─── TEXT UNDER STUDY ───

Palestinian prisoner leader and representative of the Popular Front for the Liberation of Palestine Kamil Abu Hanish will be released from isolation and returned to the general prison population early next week, Palestinian prisoners announced on Monday, 9 January. The agreement came only hours after Abu Hanish announced that he would begin an open hunger strike for his release from isolation.
The PFLP prison branch had earlier announced that it would begin protest steps if Abu Hanish was not released from isolation. It was agreed through a series of negotiations with the prison administration that Abu Hanish will be released from isolation early next week. Handala Center for Prisoners and Ex-Prisoners said that this “confirms the importance and the impact of the collective battles of the will waged by the prisoners against the prison service, forcing the occupation to accept the demands of the prisoners.”
Abu Hanish, from Beit Dajan village east of Nablus, has been imprisoned since 15 April 2003 and is serving nine life sentences for his involvement in the Palestinian armed resistance in the second intifada.

───

• TASK DETAILS: According to the text on Kamil Abu Hanish, how many life sentences is he serving?

─── SUPPLIED MATERIAL ───

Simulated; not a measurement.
{"formula": "TiSnO4", "space_group": "Cm", "property": "point defect", "of": {"defect": "Fe on Sn's site", "site": ["Sn", "2a", 0.6811, 0, 0.6532]}, "method": {"name": "HSE06 supercell at one k-point, with the atoms held where r²SCAN left them after a search in PBEsol, and corrected for its size", "program": "VASP 6.6.1, with our DFT code for the band gap and the permittivities, and pydefect 0.10.1 for the correction", "known_error": "Twelve levels of V to Ni in five semiconductors, none an oxide or halide, lay 0.2 eV too near the valence band on average and up to 0.75."}, "notes": ["Only the nearest neighbours are listed, so longer bonds may be left out.", "The remaining notes are on the crystal's structure and ground state.", "The gap in r²SCAN is typically 20 to 30% too narrow, by our tests."], "caution": "Some of these results are doubtful; see the notes after them.", "structure": {"cell": {"a": 9.078, "b": 6.603, "c": 7.346, "beta": 112.33}, "sites": [["Ti", "2a", 0, 0, 0], ["Ti", "2a", 0.02, 0, 0.5073], ["Ti", "2a", 0.3414, 0, 0.8175], ["Sn", "2a", 0.343, 0, 0.317], ["Sn", "2a", 0.6761, 0, 0.1499], ["Sn", "2a", 0.6811, 0, 0.6532], ["O", "2a", 0.1153, 0, 0.7772], ["O", "2a", 0.2446, 0, 0.5303], ["O", "2a", 0.4383, 0, 0.1052], ["O", "2a", 0.5667, 0, 0.8463], ["O", "2a", 0.7909, 0, 0.4534], ["O", "2a", 0.9136, 0, 0.1893], ["O", "4b", 0.0144, 0.297, 0.4802], ["O", "4b", 0.1692, 0.1922, 0.1442], ["O", "4b", 0.351, 0.3019, 0.829]], "relaxed_in": "r²SCAN", "starting_structure": "a calculated one from the Materials Project"}, "values": {"host_band_gap_eV": 3.67, "stable_charges": [2, 1, 0, -1, -2], "transition_levels": [{"charges": "+2/+1", "above_valence_band_eV": 0.08, "below_conduction_band_eV": 3.59}, {"charges": "+1/0", "above_valence_band_eV": 0.45, "below_conduction_band_eV": 3.22}, {"charges": "0/-1", "above_valence_band_eV": 0.66, "below_conduction_band_eV": 3.01}, {"charges": "-1/-2", "above_valence_band_eV": 3.01, "below_conduction_band_eV": 0.66}]}, "ground_state": {"method": "r²SCAN", "program": "our DFT code", "energy_above_hull_meV_per_atom": 34, "magnetic_order": "none"}, "notes_on_the_results": {"notes": ["Charges from +2 to −4 were calculated, in a supercell of 90 atoms whose images lie 9.9 Å apart. There, at one mean-value k-point, away from Γ, VASP relaxed 36 defect structures with PBEsol, and then, with r²SCAN, the best at each charge that the defect held. A relaxation stops, often at its first step in the second functional, once it is predicted to gain under 4 meV more in the first or 8 meV in the second, and that gain is counted. One that runs out of steps may have up to 50 meV left. The size correction (after Kumagai and Oba) uses a static permittivity of 19 to 59 by axis. Of three sites it is on the one that is lowest at a charge of −2, by 0.02 and 0.02 eV in PBEsol. Its other charges were started only there, and on another site its levels may differ.", "VASP then ran HSE06 on five of the defect's structures and on the perfect cell, with the atoms held. Those are the states that were stable in r²SCAN or might become so, with any other spin that lay lowest in PBEsol but that neither of the two could hold, and the hybrid hasn't tested any other charge. The valence-band top is the perfect cell's highest level, moved by r²SCAN's step from its k-point to the true top, and the gap of 3.7 eV is HSE06's by our DFT code. These values leave out spin–orbit coupling, which hardly changes the ground state's gap.", "As the Fermi level rises through the gap, the defect's charge goes from +2 to +1, then 0, then −1, then −2. (+2/+1) lies 0.08 eV above the valence-band top and 3.59 eV below the conduction-band bottom. (+1/0) lies 0.45 eV above the valence-band top and 3.22 eV below the conduction-band bottom. (0/−1) lies 0.66 eV above the valence-band top and 3.01 eV below the conduction-band bottom. (−1/−2) lies 3.01 eV above the valence-band top and 0.66 eV below the conduction-band bottom.", "Counting from the valence-band top, the study from r²SCAN's energies, in the same gap, has (+2/+1) at 0.62 eV; (+1/0) at 1.20 eV; (0/−1) at 1.32 eV; (−1/−2) at 3.01 eV. Not all of that study's levels are settled.", "At a charge of −2, with four unpaired electrons and 91% of the atoms' spin on one Fe, it has 6 O at 2.04 to 2.09 Å, where Sn had 6 O at 2.06 Å. At a charge of −1, with five unpaired electrons and 87% of the atoms' spin on one Fe, it has 6 O at 2.03 Å, where Sn had 6 O at 2.06 Å. At a charge of 0, with four unpaired electrons and 91% of the atoms' spin on one Fe, it has 6 O at 1.87 to 2.09 Å, where Sn had 6 O at 2.06 Å. At a charge of +1, with three unpaired electrons and 93% of the atoms' spin on one Fe, it has 6 O at 1.84 to 2.01 Å, where Sn had 6 O at 2.06 Å. At a charge of +2, with four unpaired electrons and 66% of the atoms' spin on one Fe, it has 6 O at 1.83 to 1.97 Å, where Sn had 6 O at 2.06 Å.", "At a charge of +2, HSE06 leaves a force of 1.7 eV/Å, net of any in the perfect cell, on an atom, so that state might gain up to some tenths of an eV by relaxing.", "Where Fe has a partly filled d or f shell, its levels are less sure, since its structures and spins come from semilocal functionals, and a hybrid too can misplace such a shell. That near the valence-band top, and at so high a charge, (+2/+1) may not lie in the gap at all, given the error of the correction for the cell's size.", "The charge 0 is stable by only 0.11 eV, which is within this method's error, so it may not be stable at all. In such a compound of Ti, HSE06's gap may be too wide as well as too narrow, and the levels' depths err with it.", "The remaining notes are on the crystal's structure and ground state.", "Another structure of this formula, one from the Materials Project in space group Cmmm, lies 9 meV per atom below the crystal."]}, "run_times": {"this_property": ["Our DFT code, r²SCAN single point (18 atoms, 48 k-points): 13 s on 4 vCPUs (AMD EPYC).", "Our DFT code, HSE06 single point (18 atoms, 48 k-points): 56 s on 16 vCPUs (AMD EPYC).", "Our DFT code, r²SCAN single point with band energies (18 atoms, 100 k-points, bands at 4 k-points): 22 s on 4 vCPUs (AMD EPYC).", "Our DFT code, r²SCAN DFPT Γ-point phonons, permittivity and Born charges with their ground state (18 atoms, 75 k-points, further k-points of its own for the field's response): 65 s on 16 vCPUs (AMD EPYC).", "pydefect, finite-size charge corrections, 39 runs: 2 to 3 s each on 4 vCPUs, summing to 94 s.", "Its runs, timed or not, include those on the perfect crystal, and the semilocal search for the defect's structures."]}}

───

• RESULT: Nine life sentences.